Instructions to follow
According to the conference notes, what is the theme of this year's EPIC conference?

[Provided passage Boundary: Start]

Can’t believe it’s already the last day of EPIC. The conference theme this year is friction, but for me it’s been a few days of productive encounters that have sparked creativity and fostered connections.

My notes for Monday’s sessions are here. Notes for Tuesday are here

Seismic Shifts or Seasonal Patterns: After a Tough Year for Research, Do We Need Fundamental Change, or Just Patience?

Leisa Reichelt - Head of Research & Insights, Atlassian Simon Roberts - EPIC Board President

Note: these are not going to be verbatim

tough year with lots of trauma and uncertainty between layoffs and AI.

there was a previous EPIC theme of renewal and that needs to be how we approach this. cannot be passive and sit back.

Is this just a cycle and we can wait for it to pass, or is this a reckoning that changes our role in orgs - L leans towards the latter.

Set ourselves up in a way that makes eour contribution to the business much more clear - how do we make sure that our work is being registered in all the ways that programme management registers work. In terms of claiming wins, can’t just be like, “oh we influenced the roadmap”. we need to instead track longitudinal impact.

The theme of reclamation is useful - how do we gather everything we’ve got to synthesise and spot patterns and tell stories from what already exists? Don’t necessarily need to spend money and go out to do new research. We as a community have taken our eyes off distillation.

anecdote from L of how they actually had a librarian on the team who could pull out all the relevant previous research reports, but to an executive, that was basically the same as having nothing becuase the exec wasn’t going to read through all 17 reports and do their own synthesis. Would rather start afresh instead.

[Provided passage Boundary: End]
[The data Boundary: Start]

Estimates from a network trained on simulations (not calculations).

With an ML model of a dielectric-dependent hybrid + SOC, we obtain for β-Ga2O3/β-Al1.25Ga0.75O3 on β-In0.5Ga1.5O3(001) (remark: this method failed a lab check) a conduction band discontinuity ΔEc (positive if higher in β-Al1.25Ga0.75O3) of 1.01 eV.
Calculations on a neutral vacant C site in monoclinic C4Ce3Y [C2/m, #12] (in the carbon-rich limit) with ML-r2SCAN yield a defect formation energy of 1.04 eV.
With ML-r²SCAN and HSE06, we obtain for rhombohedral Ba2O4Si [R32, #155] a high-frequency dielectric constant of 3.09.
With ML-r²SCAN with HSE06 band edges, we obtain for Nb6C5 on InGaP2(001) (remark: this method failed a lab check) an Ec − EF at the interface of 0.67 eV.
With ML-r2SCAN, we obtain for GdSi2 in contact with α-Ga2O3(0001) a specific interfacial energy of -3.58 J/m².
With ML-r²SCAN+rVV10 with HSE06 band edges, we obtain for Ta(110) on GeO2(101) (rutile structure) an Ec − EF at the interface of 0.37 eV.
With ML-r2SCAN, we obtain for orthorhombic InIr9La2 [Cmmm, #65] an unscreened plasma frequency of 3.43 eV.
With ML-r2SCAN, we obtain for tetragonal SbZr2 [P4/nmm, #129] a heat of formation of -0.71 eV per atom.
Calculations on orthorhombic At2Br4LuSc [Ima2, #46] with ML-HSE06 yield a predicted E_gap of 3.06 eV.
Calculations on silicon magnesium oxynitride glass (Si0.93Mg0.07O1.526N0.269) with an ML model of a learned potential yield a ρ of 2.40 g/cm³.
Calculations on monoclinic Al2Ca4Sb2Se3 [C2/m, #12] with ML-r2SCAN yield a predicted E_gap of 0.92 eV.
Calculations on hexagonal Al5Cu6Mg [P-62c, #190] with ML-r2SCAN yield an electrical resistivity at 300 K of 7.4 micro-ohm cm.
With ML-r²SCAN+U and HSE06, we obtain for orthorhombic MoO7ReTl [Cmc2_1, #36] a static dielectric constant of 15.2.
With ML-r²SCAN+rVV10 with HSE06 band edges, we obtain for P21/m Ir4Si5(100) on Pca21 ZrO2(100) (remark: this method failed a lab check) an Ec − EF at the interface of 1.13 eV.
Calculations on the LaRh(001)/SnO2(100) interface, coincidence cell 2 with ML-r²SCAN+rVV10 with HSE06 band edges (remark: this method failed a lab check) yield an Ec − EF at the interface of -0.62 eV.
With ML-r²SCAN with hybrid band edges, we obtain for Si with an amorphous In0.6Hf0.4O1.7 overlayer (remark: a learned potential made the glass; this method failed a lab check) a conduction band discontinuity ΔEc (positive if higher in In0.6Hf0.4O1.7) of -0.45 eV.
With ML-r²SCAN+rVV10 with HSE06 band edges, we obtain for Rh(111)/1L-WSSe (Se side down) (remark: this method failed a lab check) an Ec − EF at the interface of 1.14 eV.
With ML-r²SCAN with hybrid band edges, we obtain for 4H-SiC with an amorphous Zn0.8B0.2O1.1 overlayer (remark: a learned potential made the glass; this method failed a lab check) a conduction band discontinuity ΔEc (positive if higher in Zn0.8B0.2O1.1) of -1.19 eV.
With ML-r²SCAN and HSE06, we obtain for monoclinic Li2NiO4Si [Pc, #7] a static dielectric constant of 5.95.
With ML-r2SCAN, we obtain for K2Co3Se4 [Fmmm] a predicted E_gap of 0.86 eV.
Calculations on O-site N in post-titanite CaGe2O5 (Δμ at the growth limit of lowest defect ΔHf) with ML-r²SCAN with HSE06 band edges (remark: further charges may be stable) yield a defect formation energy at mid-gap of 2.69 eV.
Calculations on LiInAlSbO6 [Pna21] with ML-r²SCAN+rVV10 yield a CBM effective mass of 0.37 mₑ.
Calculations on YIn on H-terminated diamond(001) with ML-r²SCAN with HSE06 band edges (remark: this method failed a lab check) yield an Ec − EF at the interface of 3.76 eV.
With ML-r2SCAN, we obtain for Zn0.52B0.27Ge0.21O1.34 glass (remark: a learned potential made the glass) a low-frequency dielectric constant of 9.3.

[The data Boundary: End]

The answer
Friction.